Postby trans-chigley express » 01 Jan 2012, 00:21

I'd pointed out earlier that no one really knew for sure if the word "negrito" was what Suarez said. I think the word "Negro" makes a big difference even if Suarez never meant it as a racial slur and the fact that he openly admitted to it when he could easily have denied it given the lack of evidence other than what Evra claims, supports this. I can't make judgements on what is considered racist in other countries; I sometimes get referred to by a local term that relates directly to my skin colour in a completely non-racist way.

There are certainly big differences between the two versions of events and If Evra's version is true Suarez deserves the ban, if Suarez's version is true then it's harsh. It's still very much one word against another and it boils down to the FA believing Evra's version:

Evra's version of events
Evra: Why did you kick me?
Suarez: Because you are black.
Evra: Say that to me again. I'm going to punch you.
Suarez: I don't speak to blacks.
Evra: I'm going to punch you.
Suarez: OK, blackie, blackie, blackie. Suarez then touched Evra's arm, gesturing at his skin.
Evra: Ref, ref, he just called me a fucking black.

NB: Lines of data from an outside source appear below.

DFT results

- amorphous Al₂O₃ with 7.2 OH/nm², reaction [C6H6N]* + Mo(C6H6)2 → [C6H6N]Mo(C6H6)* + C6H6 at a full inhibitor layer of aniline (bound by aniline + OH* → C6H6N* + H2O; 4.5 per nm²), less one molecule per cell,, in-plane cell area 1.11 nm², pressure of the gas 10 Pa: transition-state theory on r2SCAN+rVV10 (remark: not checked against measurements; a structure isn't fully relaxed; from a constrained structure, not a true saddle; one patch of a glass that a learned potential made; the slab has a lower form; the true top may be higher; with estimated vibrations) log10 of the reaction probability at 250 °C -22.1
- amorphous In₂O₃ (a-In₂O₃), O atom (bonded to 4 In; 3.65 Å from the defect) (the lower in coupling of 2 such) at an O vacancy (charge +2; the missing O was bonded to 3 In; nearest metals In at 2.2 Å, In at 2.6 Å, In at 2.7 Å, In at 3.4 Å and In at 3.7 Å): DFT (r2SCAN) (remark: such values missed their lab check; a learned potential made the glass; includes a lasting rearrangement of the glass) C_Q(¹⁷O) -2.54 MHz, asymmetry parameter of the nuclear quadrupole interaction 0.81
- bare (110) face of molybdenum, Mo(CO)6 adsorbed on a full inhibitor layer of benzotriazole (bound by benzotriazole → C6H5N3*; 2.0 per nm²), in-plane cell area 1.54 nm², pressure of the gas 10 Pa: transition-state theory on optB88-vdW//r2SCAN+rVV10 (remark: not checked against measurements; with estimated vibrations) common logarithm of the fraction of sites occupied by the intact molecule at equilibrium at 250 °C, disregarding reactions -6.6
- amorphous InGaZnO₄ (a-InGaZnO₄), Ga atom (bonded to 5 O; 3.93 Å from the defect) at an O vacancy (charge +2; the missing O was bonded to 1 Ga and 3 Zn; nearest metals Zn at 2.1 Å, Zn at 2.6 Å, Zn at 2.7 Å, Ga at 2.9 Å and In at 3.5 Å): LAK on r2SCAN geometries (remark: such values missed their lab check; a learned potential made the glass) ⁷¹Ga quadrupole coupling C_Q (eQV_zz/h) -13.9 MHz
- a-SiO₂ (4.1 F/nm²), Cl atom (bonded to Hf; one of 4 alike) of intact adsorbed HfCl4, adsorbate coverage of 0.69 per nm²: r2SCAN ΔSCF on r2SCAN+rVV10 geometries (remark: its lab check passed, but had no case like this; one small patch, and a learned potential made the glass; the surface is metastable, as it has a lower form) Cl 2p3/2 BE (vs. E_vac of the adsorbate-free surface, one-point calibration to experiment) 205.39 eV
- Ni(tmeda)Cl adsorbed on Ni-terminated δ-Ni2Si(100) (axes b < a < c), tmeda: tetramethylethylenediamine: rev-vdW-DF2 (remark: some starts fell apart, so it may be short-lived) d_min(Ni–Si), adsorbate Ni to surface Si 2.29 Å, shortest Ni-Ni bond length at the adsorbate/surface interface 2.50 Å, d_min(N–Ni), adsorbate N to surface Ni 2.08 Å, d_min(Cl–Ni), adsorbate Cl to surface Ni 2.35 Å, Ni–N bond distance in the adsorbate 2.20 Å, longest intra-adsorbate C-N bond length 1.50 Å
- HCO adsorbed on Ru(10-15) precovered with 0.6 cymene per nm², 1.69 nm² cell, cymene: p-cymene: RPBE//rev-vdW-DF2 (remark: the same calculation in rev-vdW-DF2 missed its lab check on clean surfaces; the search may have missed a lower arrangement of the layer; the clean surface's cell may differ in width) adsorption energy difference from the bare surface (positive if weaker) -0.04 eV
- amorphous InGaO_x (In/Ga = 1/1), O atom (bonded to 3 Ga; 2.81 Å from the defect) at interstitial H (charge -1; as a hydroxyl; nearest metals Ga at 2.5 Å, In at 2.7 Å, Ga at 2.8 Å, In at 3.1 Å and Ga at 3.3 Å): LAK on r2SCAN geometries (remark: such values missed their lab check; a learned potential made the glass; it may ionize in a larger cell; metals trap two of the electrons, and in HSE06 such forms are almost never as stable as charge +1; includes a lasting rearrangement of the glass) C_Q(¹⁷O) 6.17 MHz
- fluorinated monoclinic HfO2(001), with 7.6 bridging F per nm², recoil ejection of Hf from the surface, kick along the outward normal to the Hf atom, which has 4 Hf-O and 2 Hf-F bonds to the surface and lies 1.13 Å below the highest atom, 1.06 nm² cell at 0 K, one trajectory after a recoil of 17.35 eV: r2SCAN molecular dynamics (remark: may be off, as the trajectory didn't conserve energy well) outward z-displacement of Hf at time 13.72 fs 0.58 Å, outward z-displacement of Hf at time 25.44 fs 1.02 Å, outward z-displacement of Hf at time 41.09 fs 1.55 Å, outward z-displacement of Hf at time 58.63 fs 2.08 Å, outward z-displacement of Hf at time 76.63 fs 2.53 Å, outward z-displacement of Hf at time 103.55 fs 3.03 Å
- gas-phase reaction Ti(OEt)4 + NH3 → Ti(NH2)(OEt)3 + EtOH: ωB97M-V//PBE0-D3(BJ) (remark: not checked against measurements) ΔH_298K for the reaction 67.5 kJ/mol, Gibbs free energy of reaction at 298 K and 1 bar 60 kJ/mol, Gibbs free energy of reaction at 500 K and 1 bar 51 kJ/mol, Gibbs free energy of reaction at 700 K and 1 bar 41 kJ/mol
- ZnO (space group P63mc) doped with 1.2×10²¹ cm⁻³ F (2.78% of the O sublattice), neutral impurities periodically arranged on sites of 3m symmetry, cell dimensions from r2SCAN for the undoped crystal: DFT (r2SCAN) (remark: not checked against measurements) mean NN distance d_NN of F 2.160 Å, shortest bond length around F 2.153 Å, largest distance from F to a nearest neighbor 2.182 Å, F off-centering distance 0.00 Å, mean NN distance d_NN of the replaced atom (undoped host) 1.973 Å
- zinc-blende GaSb, As(Sb) center, atoms exchanged with reservoirs of the pure elements: r2SCAN+rVV10 with HSE06 band edges (remark: an unsure finite-size correction; not checked against measurements) formation energy with the Fermi level at midgap -0.27 eV, defect charge state q (E_F at midgap) 0.00 e
- 4H-SiC, As(C) center, 4H polytype, C(h) site, q = +1, no phonon-carrier scattering, directionally averaged: PBEsol (partly with r2SCAN force constants) + T-matrix and Boltzmann transport (remark: the same calculation in r2SCAN missed its lab check on dopants that give free carriers; the defect's scattering is probably a little low) critical defect density n_c for a 10% loss of lattice thermal conductivity (LTC) at room temperature 2e+18 per cm³, critical defect density n_c for a 50% loss of lattice thermal conductivity (LTC) at room temperature 5.3e+19 per cm³
- zinc-blende GaP (F4̄3m, #216), P(Ga) center, charge 0, atom: P with 3 P at 2.22 Å, part of the defect: r2SCAN ΔSCF (remark: such values missed their lab check, which had only other elements) P 2p XPS chemical shift relative to the defect-free host 1.30 eV, P 2p initial-state CLS vs. defect-free bulk 1.31 eV, core-hole screening component of the phosphorus 2p XPS chemical shift vs. the defect-free crystal -0.01 eV
- interstitial O at the asymmetric 35.4° grain boundary (1 -4 1)/(-11 -4 5) (Σ27) in fcc Rh, site ranked 75 of 146 from the most stable by a learned potential, 1.09 solute atoms per nm²: DFT (PBEsol) (remark: not checked against measurements) ΔE_seg (reference: solute at its most stable site in bulk Rh, negative = favourable) -0.86 eV
- the reaction CH3CH* → CH2CH* + H* on Si-terminated Mo5Si3(110): optB88-vdW//rev-vdW-DF2 (remark: the same calculation in rev-vdW-DF2 missed its lab check) E_a from the adsorbed reactant 0.97 eV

Suarez's version of events
Evra: Why did you kick me?
Suarez (shrugging): It was a normal foul.
Evra: I'm going to kick you.
Suarez: Shut up. (Suarez then touched Evra's arm in a pinching-style movement).
Evra: Don't touch me, South American.
Suarez: Por que, negro (Why, black?)

tbh I know Suarez can be a bit of a nutter but I find the Evra version quite hard to believe.